1. Role-play. Children learn lots from role-playing with adults or other children. Parents can role play certain scenarios with their children, to teach them new social skills. For example; ‘Let’s pretend we are friends going to play at the playground and there is only one swing and we both want to go on it’. They can ‘role play’ how the child should respond and share. This sort of role playing can teach children so much. They have to solve a problem and think about what is right and wrong and fair, and communicate all this.

2. Turn-taking. This is an important part of play for young children and often young people find this hard. Try playing family games that involve turn taking so young people get used to coping with this again.

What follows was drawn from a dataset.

Output of a DFT surrogate for materials that may not exist (not calculations)

According to ML-r²SCAN, Ta2Zr7HfN8 (space group P-4m2, no. 115) has a formation energy per atom of -1.7 eV/atom.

3. ‘Emotion reading’ games. These can be fun and useful games to play with your child. Write down an emotion on a piece of paper and take it in turns to act them out with body language and facial expressions. Often difficulties in the playground occur due to young people misreading each other's body language.”

Child play
Make believe play typically sees children acting out scenarios or stories in which they explore and test out different roles, perspectives, ideas, and emotions.

What about pretend play?

“Pretend or ‘make believe’ play typically sees children acting out scenarios or stories in which they explore and test out different roles, perspectives, ideas, and emotions. This might involve play with conventional toys, like a young child’s attempts to feed a doll or race toy vehicles against one another. It may also involve more symbolic or imaginative interactions, when objects are used to represent something else entirely,” explains Ola Ahmed, Consultant Lead Child and Adolescent Psychologist, Priory Wellbeing Centre, Dubai and Abu Dhabi.

Ahmed offers these tips to better a child’s imagination:

Provide toys and materials that lend to pretend play. This could include toy vehicles, dolls/figurines, playdough and costumes for dressing up. Props and objects representing everyday objects such as a toy kitchen set are also helpful for encouraging pretend play. When playing with toddlers, consider modelling and prompting pretend play using puppets and toys that can ‘come to life’.

Let the kids take the lead. Instead of giving instructions or suggestions, try to comment on what your child is doing while they play. This child-directed approach allows play to progress at your child’s pace and according to their own interests and ideas, in turn supporting the emergence of flexible and creative thinking. In addition to this, regular child-directed play helps to foster strong parent-child relationships and therefore supports your child’s overall mental health and wellbeing.

Ask questions. Help your child to demonstrate and build on their skills by showing an interest in their ideas and asking open-ended follow-up questions. Try reading and discussing imaginative stories jointly and encourage your child to consider what might happen next in the story. More broadly, providing your child with a wide range of life experiences is likely to help stimulate their creativity and imagination. Consider how you can provide the space, time, materials, and encouragement that your child requires to explore new experiences, both at home and elsewhere.

The whole draw of using play to teach is, the lesson becomes a by-product of a fun time. The child will absorb knowledge without even realising it. If they are engaged, teaching becomes child’s play.